Recipe Adapted from Food.com

CLICK HERE FOR PRINTABLE VERSION

Ingredients

  • 3/4 lb boneless, skinless chicken breast
  • 2 tablespoons olive oil
  • 1 tablespoon lime juice
  • 1 garlic clove, finely minced
  • 1/2 teaspoon chili powder
  • 1/2 teaspoon cumin
  • 1/2 teaspoon hot pepper flakes
  • 1/2 teaspoon black pepper
  • 1/2 teaspoon salt
  • 8 flour tortillas (8 inch/20 cm)
  • 1 -2 onion,
  • 2 small sweet peppers, of your choice (green, red, or yellow)

Directions

1. Slice chicken into thin strips.

2. In bowl, mix together 1 tablespoons olive oil, lime juice, garlic, chili powder, cumin, hot pepper flakes, black pepper & salt.
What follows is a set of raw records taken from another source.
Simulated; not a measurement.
{"formula": "CuAlO2", "space_group": "R-3m", "property": "point defect", "of": {"defect": "F on O's site"}, "method": {"name": "HSE06 supercell at one k-point, with the atoms held where r²SCAN left them after a search in PBEsol, and corrected for its size", "program": "VASP 6.6.1, with our DFT code for the band gap and the permittivities, and pydefect 0.10.1 for the correction", "known_error": "Twenty donors' levels were 0.13 eV from measured ones on average, but the eight deeper than 0.1 eV were 0.3 off and the worst 1.2."}, "notes": ["Charges from +1 to −1 were calculated, in a supercell of 80 atoms whose images lie 9.9 Å apart. There, at one mean-value k-point, away from Γ, VASP relaxed nine defect structures with PBEsol, and then, with r²SCAN, the best at each charge that the defect held. A relaxation stops, often at its first step in the second functional, once it is predicted to gain under 4 meV more in the first or 8 meV in the second, and that gain is counted. One that runs out of steps may have up to 50 meV left. The size correction (after Kumagai and Oba) uses a static permittivity of 6.7 to 10.2 by axis.", "Only the nearest neighbours are listed, so longer bonds may be left out.", "The remaining notes are on the crystal's structure and ground state.", "r²SCAN puts Cu's and Ag's filled d levels too high, so such a compound's gap is typically 0.8 to 1.5 eV too narrow, and can close."], "caution": "Some of these results are doubtful; see the notes after them.", "structure": {"cell": {"a": 2.845, "c": 16.943}, "sites": [["Cu", "3a", 0, 0, 0], ["Al", "3b", 0, 0, 0.5], ["O", "6c", 0, 0, 0.1098]], "relaxed_in": "r²SCAN", "starting_structure": "a calculated one from the Materials Project"}, "values": {"host_band_gap_eV": 3.48, "stable_charges": [1, 0, -1], "transition_levels": [{"charges": "+1/0", "above_valence_band_eV": 2.79, "below_conduction_band_eV": 0.7}, {"charges": "0/-1", "above_valence_band_eV": 3.35, "below_conduction_band_eV": 0.13}]}, "ground_state": {"method": "r²SCAN", "program": "our DFT code", "energy_above_hull_meV_per_atom": 0, "magnetic_order": "none"}, "notes_on_the_results": {"notes": ["VASP then ran HSE06 on four of the defect's structures and on the perfect cell, with the atoms held. Those are the states that were stable in r²SCAN or might become so, and the hybrid hasn't tested any other charge. The valence-band top is the perfect cell's highest level, moved by r²SCAN's step from its k-point to the true top, and the gap of 3.5 eV is HSE06's by our DFT code.", "As the Fermi level rises through the gap, the defect's charge goes from +1 to 0, then −1. (+1/0) lies 2.79 eV above the valence-band top and 0.70 eV below the conduction-band bottom. (0/−1) lies 3.35 eV above the valence-band top and 0.13 eV below the conduction-band bottom.", "Counting from the valence-band top, the study from r²SCAN's energies, in the same gap, has (+1/0) at 2.68 eV; (0/−1) unsettled at 3.36 eV. That study's energy at a charge of 0 isn't plain r²SCAN's, whose self-interaction tends to spread a carrier. The trapped electron's energy is taken from its orbital, as calculated in the same structure without that carrier. Not all of that study's levels are settled.", "At a charge of +1, it has 1 Cu at 1.94 Å and 3 Al at 2.04 Å, where O had 1 Cu at 1.86 Å and 3 Al at 1.90 Å. At a charge of 0, with one unpaired electron and 40% of the atoms' spin on one Cu, it has 3 Al at 1.96 Å and 1 Cu at 2.12 Å, where O had 1 Cu at 1.86 Å and 3 Al at 1.90 Å. At a charge of −1, it has 3 Al at 1.93 Å and 1 Cu at 2.22 Å, where O had 1 Cu at 1.86 Å and 3 Al at 1.90 Å.", "At a charge of −1, HSE06 leaves a force of 0.8 eV/Å, net of any in the perfect cell, on an atom, so that state might gain up to some tenths of an eV by relaxing. With self-interaction taken out, the study in r²SCAN traps an electron 0.81 eV from the conduction-band bottom, at a charge of 0. Methods can differ by half an eV or more on such a carrier, even on one structure.", "HSE06 often makes so wide a gap too narrow, by a few tenths of an eV or, in the widest, by over 2 eV, so levels may lie further from one edge or both than is given, and one just inside the true gap may be missed."]}, "run_times": {"this_property": ["Our DFT code, r²SCAN single point (4 atoms, 256 k-points): 4 s on 4 vCPUs (Intel Xeon).", "Our DFT code, HSE06 single point with band energies (4 atoms, 256 k-points, bands at 5 k-points): 23 s on 16 vCPUs (AMD EPYC).", "Our DFT code, r²SCAN single point with band energies (4 atoms, 500 k-points, bands at 4 k-points): 5 s on 4 vCPUs (AMD EPYC).", "Our DFT code, r²SCAN DFPT Γ-point phonons, permittivity and Born charges with their ground state (4 atoms, 400 k-points, further k-points of its own for the field's response): 13 s on 4 vCPUs (AMD EPYC).", "pydefect, finite-size charge corrections, 13 runs: 2 to 5 s each on 4 vCPUs, summing to 39 s.", "Its runs, timed or not, include those on the perfect crystal, and the semilocal search for the defect's structures."]}}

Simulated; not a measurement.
{"formula": "C8H7EuO9S", "space_group": "P-1", "property": "refractive index and optical absorption", "method": {"name": "r²SCAN+rVV10 by independent particles, moved to HSE06's gap, without excitons, local fields, phonons or spin–orbit coupling", "program": "dft", "known_error": "We have no test on magnets, and in our tests on 54 other crystals with direct gaps over 1.2 eV, it missed the refractive index measured below the gap by 3% on average."}, "notes": ["Spin–orbit coupling, which is left out, splits a partly filled f shell, and may change the gap and this spectrum markedly.", "The onsets share the error of HSE06's gap. We have no test on trivalent europium, whose empty 4f level may set the gap, and in our tests on three chalcogenides of divalent europium, whose gaps start from 4f levels, HSE06 was 1 to 1.5 eV narrower than the measured gap.", "Coordinates of k are in the reciprocal axes of the conventional cell.", "The remaining notes are on the crystal's structure and ground state.", "r²SCAN puts Eu's filled 4f levels too high, which narrows the gap of a compound of divalent Eu or closes it, and its volume can be 5% too small. It also binds trivalent Eu too weakly, by about 0.6 eV for each Eu atom beyond its usual error, in our test against measurement.", "Beside the open 4f shell of trivalent Ce, Eu or Yb, the gap in r²SCAN+rVV10 usually opens at the 4f levels, and was 4 to 8 times too narrow in our tests on five oxides.", "r²SCAN+rVV10 can choose the wrong magnetic order, or give one to a crystal that really has none."], "caution": "Some of these results are doubtful; see the notes after them.", "structure": {"cell": {"a": 6.029, "b": 9.377, "c": 10.549, "alpha": 98.93, "beta": 95.7, "gamma": 108.76}, "sites": [["Eu", "2i", 0.1623, 0.1683, 0.3947], ["H", "2i", -0.0136, 0.65, 0.3904], ["H", "2i", 0.1265, 0.4736, 0.3867], ["H", "2i", 0.1658, 0.8646, 0.9778], ["H", "2i", 0.195, 0.8101, 0.4268], ["H", "2i", 0.2043, 0.3227, 0.8548], ["H", "2i", 0.3481, 0.3778, 0.0911], ["H", "2i", 0.3971, 0.521, 0.4053], ["C", "2i", 0.2846, 0.9489, 0.2342], ["C", "2i", 0.3018, 0.8218, 0.0137], ["C", "2i", 0.3414, 0.2812, 0.8916], ["C", "2i", 0.3476, 0.1726, 0.6629], ["C", "2i", 0.3857, 0.8553, 0.1466], ["C", "2i", 0.3959, 0.7366, 0.9298], ["C", "2i", 0.4234, 0.3136, 0.0241], ["C", "2i", 0.4367, 0.1974, 0.8053], ["O", "2i", 0.0717, 0.7369, 0.4607], ["O", "2i", 0.1233, 0.5268, 0.7355], ["O", "2i", 0.148, 0.7928, 0.745], ["O", "2i", 0.1422, 0.0076, 0.1873], ["O", "2i", 0.1747, 0.0548, 0.6059], ["O", "2i", 0.2569, 0.4454, 0.4235], ["O", "2i", 0.3465, 0.9709, 0.3568], ["O", "2i", 0.4371, 0.278, 0.6033], ["O", "2i", 0.4804, 0.7112, 0.6925], ["S", "2i", 0.2787, 0.6881, 0.7624]], "relaxed_in": "r²SCAN+rVV10", "starting_structure": "a measured one from the Crystallography Open Database"}, "values": {"refractive_index_at_long_wavelengths": 1.71, "electronic_permittivity": 2.92, "refractive_index_at_589_nm": 1.77, "refractive_index_at_589_nm_by_polarisation": {"at 52° from b": 1.61, "at 33° from a": 1.79, "at 22° from c": 1.89}, "birefringence_at_long_wavelengths": 0.224, "birefringence_at_589_nm": 0.288, "abbe_number": null, "onset_of_direct_absorption_at_1_per_μm_eV": 2.68, "onset_above_band_gap_eV": 0.0, "onset_of_direct_absorption_at_10_per_μm_eV": 2.75, "direct_absorption_at_589_nm_per_μm": 0, "efficiency_of_an_ideal_solar_cell_0.5_μm_thick_by_direct_absorption_percent": 8.8}, "ground_state": {"method": "r²SCAN+rVV10", "program": "dft", "energy_above_hull_meV_per_atom": 137, "magnetic_order": "ferromagnetic", "kind_of_order_is_decided_in_this_method": false}, "notes_on_the_results": {"notes": ["Every transition is moved up by 2.05 eV, which makes the least direct gap 2.68 eV, as in HSE06. That is also its band gap.", "The transition across r²SCAN+rVV10's least direct gap, at a point near k = (0.27, −0.63, 0.39), is forbidden or nearly so: its Kane energy 2|p|²/m is under 0.01 eV. No transition at that point up to 3.0 eV higher has a mean Kane energy of 1 eV. But absorption is strong just above that gap, so the transition across the least direct gap doesn't describe the edge.", "The polarisations' onsets lie close together: their spread, from where one reaches 1 per μm to where all do, is 0.04 eV.", "Up to 10 eV, the mean ε₂, smoothed, has peaks of 0.97 at 2.8 eV, 2.7 at 6.3 eV, 3.6 at 7.0 eV and 1.5 at 8.9 eV.", "The mean index rises by 0.1083 from 656 to 486 nm, for an Abbe number of 7.1, which doesn't count, since the crystal absorbs at or near those wavelengths.", "Sunlight (AM1.5G) offers 4.2 mA/cm² above the band gap of 2.68 eV, of which a film 500 nm thick on a mirror, with no reflection at its front, absorbs 4.0. With only the radiative loss of a perfect absorber with that gap, a film's efficiency would be 8.8%. That is as uncertain as the absorption near the edge.", "The shift exceeds the gap that it corrects, so the strength of the absorption near the edge is uncertain. Where that absorption is strong, the index is uncertain too, even at long wavelengths. In a magnet one shift for all transitions is crude, and those within an ion's own shell, which colour many such crystals, are missing. Local fields would lower the index and the absorption most for light polarised perpendicular to its layers. In our tests on four layered semiconductors, that index less the one within the layers was 0.2 to 0.6 too high, so a large birefringence may be half the real one, and a small one many times too small or of the wrong sign. r²SCAN+rVV10 misplaces the f levels of Eu, so the transitions from or to them are unreliable.", "The remaining notes are on the crystal's structure and ground state.", "Its Eu has a moment of about 6 μB, which marks it as trivalent, or nearly so. The real trivalent ion has no moment in its ground state, since its orbital moment, which is left out here, cancels its spin. r²SCAN+rVV10 also puts its one empty majority-spin 4f level at or just above the Fermi level, which closes any real gap or makes it far too narrow.", "The magnetic order is undecided, since the lowest states are too close to rank with confidence.", "The gap depends on the order: in r²SCAN+rVV10 and on the same k-points, another state, with opposed spins and no net moment, has a gap that is 0.06 eV wider."]}, "run_times": {"this_property": ["HSE06 single point with band energies (52 atoms, 18 k-points, bands at 8 k-points, spin-polarised): 2.1 min on 32 vCPUs (AMD EPYC).", "r²SCAN+rVV10 single point with independent-particle optics, 2 runs (52 atoms, 72 k-points, spin-polarised): 6.2 min (1 k-point for the optics, 87 empty bands) and 60 min (154 empty bands) on 16 vCPUs (AMD EPYC).", "Together these used 19 vCPU-hours."]}}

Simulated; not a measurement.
{"formula": "Hf2CoNiIr2Al2", "space_group": "P-4m2", "property": "relaxed structure and formation energy", "method": {"name": "r²SCAN", "program": "dft", "known_error": "On magnetic metals in our tests, it missed measured formation enthalpies by 0.08 eV per atom and volumes by 2% on average. Its competing phases and elements may have used any of our builds. Put on one zero, their energies agreed within 0.13 meV per atom in nine of ten, but about one magnetic run in fifty ended in another state."}, "notes": ["A learned potential took the relaxation's first steps, and DFT finished it. No distortion of lower symmetry was looked for, except any that an order of spins or orbitals brings, so the crystal may be unstable against one.", "The values with spin–orbit coupling rest on a further run, with no atom moved and the spins started along c. All the others leave it out.", "The hull is built from a list of measured and predicted phases of these elements, in the same method. Most of those were relaxed by a learned potential and then loosely by DFT, which in a few left the potential's cell as it was.", "In our tests the cohesive energies of 22 transition metals missed by 0.4 eV per atom on average, and a compound carries its elements' errors in proportion.", "The states at the Fermi level are averaged over about 0.1 eV.", "A label such as Ir1 counts that element's sites, in the structure's order.", "Our list of phases has no other structure of this formula, so none was compared.", "r²SCAN puts the magnetic metals Cr, Fe and Co too low in energy beside many of their compounds, so one that has been made can seem unstable, most of all where that element is among its competing phases. In our tests, the formation energies of CoSb, Co₂P, Zr₂Co, HfCo₂, FeGe, FeSi and Cr₃Si lay about 0.1 to 0.2 eV per atom above measured ones, but those of Pt's alloys with Cr or Fe (CrPt₃, FePt, FePt₃ and Fe₃Pt) lay about as far below.", "r²SCAN can give a metal moments that are too large, or that the real one lacks, and can choose the wrong order."], "values": {"formation_energy_eV_per_atom": -0.857, "energy_above_hull_meV_per_atom": 8, "cohesive_energy_eV_per_atom": 6.3, "band_gap_eV": 0.0, "states_at_fermi_level_per_eV_per_atom": 0.41, "unenhanced_sommerfeld_coefficient_mJ_per_K2_per_mol_of_atoms": 0.97, "density_g_per_cm3": 12.76, "volume_Å3_per_atom": 14.85, "magnetic_order": "antiferromagnetic", "kind_of_order_is_decided_in_this_method": true, "net_moment_μB_per_formula_unit": 0.0, "formation_energy_with_spin_orbit_eV_per_atom": -0.856, "band_gap_with_spin_orbit_eV": 0.0, "states_at_fermi_level_with_spin_orbit_per_eV_per_atom": 0.4, "dimensions_of_bonding": 3, "is_polar": false, "nearest_neighbours_Å": {"Co–Al": 2.67, "Ir–Al": 2.67, "Hf–Ir": 2.68, "Hf–Ni": 2.68}, "neighbours": {"Hf": "2 Ni at 2.68 Å, 4 Ir at 2.68 Å, 2 Co at 2.68 Å and 6 Al (1 at 3.09 and 5 at 3.10 Å)", "Co": "4 Al at 2.67 Å, 4 Hf at 2.68 Å and 6 Ir (2 at 3.09 and 4 at 3.10 Å)", "Ni": "4 Hf at 2.68 Å, 4 Al at 2.69 Å and 6 Ir (2 at 3.09 and 4 at 3.10 Å)", "Ir1": "4 Al at 2.67 Å, 4 Hf at 2.68 Å, 2 Ni at 3.09 Å and 4 Co at 3.10 Å", "Ir2": "4 Hf at 2.68 Å, 4 Al at 2.69 Å, 2 Co at 3.09 Å and 4 Ni at 3.10 Å", "Al": "2 Co at 2.67 Å, 4 Ir (2 at 2.67 and 2 at 2.69 Å), 2 Ni at 2.69 Å and 6 Hf (1 at 3.09 and 5 at 3.10 Å)"}, "lowest_mixture_of_other_formulas": [{"formula": "HfCoIrAl", "space_group": "F-43m", "share_of_atoms": 0.5, "formation_energy_eV_per_atom": -0.865, "structure_is_from": "OQMD"}, {"formula": "NiAl", "space_group": "Pm-3m", "share_of_atoms": 0.25, "formation_energy_eV_per_atom": -0.676, "structure_is_from": "the Materials Project"}, {"formula": "HfIr", "space_group": "Cmcm", "share_of_atoms": 0.25, "formation_energy_eV_per_atom": -1.053, "structure_is_by_analogy": true}], "energy_above_that_mixture_meV_per_atom": 8}, "structure": {"cell": {"a": 4.382, "c": 6.187}, "sites": [["Hf", "2g", 0, 0.5, 0.2509], ["Co", "1a", 0, 0, 0], ["Ni", "1c", 0.5, 0.5, 0.5], ["Ir", "1b", 0.5, 0.5, 0], ["Ir", "1d", 0, 0, 0.5], ["Al", "2g", 0, 0.5, 0.7522]], "relaxed_in": "r²SCAN", "before_relaxation": {"source": "a calculated one from the Open Quantum Materials Database", "space_group": "P-4m2", "cell": {"a": 4.394, "c": 6.219}, "sites": [["Hf", "2g", 0, 0.5, 0.2502], ["Co", "1a", 0, 0, 0], ["Ni", "1c", 0.5, 0.5, 0.5], ["Ir", "1b", 0.5, 0.5, 0], ["Ir", "1d", 0, 0, 0.5], ["Al", "2g", 0, 0.5, 0.75]]}}, "notes_on_the_results": {"notes": ["The formation energy is relative to hcp Hf, ferromagnetic fcc Co (lower in r²SCAN than its usual form), ferromagnetic fcc Ni, fcc Ir and fcc Al."]}, "run_times": {"relaxation_and_ground_state": ["The learned potential PET-OMat, first guess at the structure, which DFT may not use (8 atoms): 7 s on 4 vCPUs (AMD EPYC).", "r²SCAN single point, 7 runs: from 15 s (8 atoms, 256 k-points, light settings) to 71 s (8 atoms, 720 k-points, spin-polarised) on 4 vCPUs (Intel Xeon), summing to 4.8 min.", "r²SCAN single point, 4 runs (spin-polarised): from 26 s (16 atoms, 128 k-points, light settings) to 72 s (32 atoms, 64 k-points, light settings) on 16 vCPUs (Intel Xeon), summing to 3.0 min.", "r²SCAN relaxation (8 atoms, 288 k-points, spin-polarised, 5 steps): 27 s on 16 vCPUs (Intel Xeon).", "r²SCAN single point with band energies (16 atoms, 360 k-points, bands at 100 k-points, spin-polarised): 83 s on 16 vCPUs (Intel Xeon).", "r²SCAN single point with density of states (16 atoms, 5×5×5 k-mesh, 10×10×10 k-mesh for the density of states, spin-polarised): 56 s on 16 vCPUs (Intel Xeon).", "r²SCAN+SOC single point with density of states (16 atoms, 5×5×5 k-mesh, 10×10×10 k-mesh for the density of states): 59 s on 16 vCPUs (Intel Xeon).", "Together these used 2.1 vCPU-hours."]}}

3. Add chicken strips and stir to coat, set aside.

4. Wrap tortillas in foil and place in 350° oven for 5-10 minutes or until heated through.

5. Cut onions in half lengthwise and slice into strips, cut your peppers into strips.

6. In large non stick skillet over medium high heat, heat remaining tablespoons of olive oil.

7. Add onions & peppers stirring for 3-4 minutes, until softened; transfer to a bowl and set aside.

8. Add chicken to skillet, cook, until no longer pink.

9. Return onions and peppers to skillet; stir for about one minute.

10. To serve, spoon a portion of the chicken mixture down the center of each tortilla, top with your desired toppings , fold bottom of tortilla up over filling, fold the sides in, overlapping.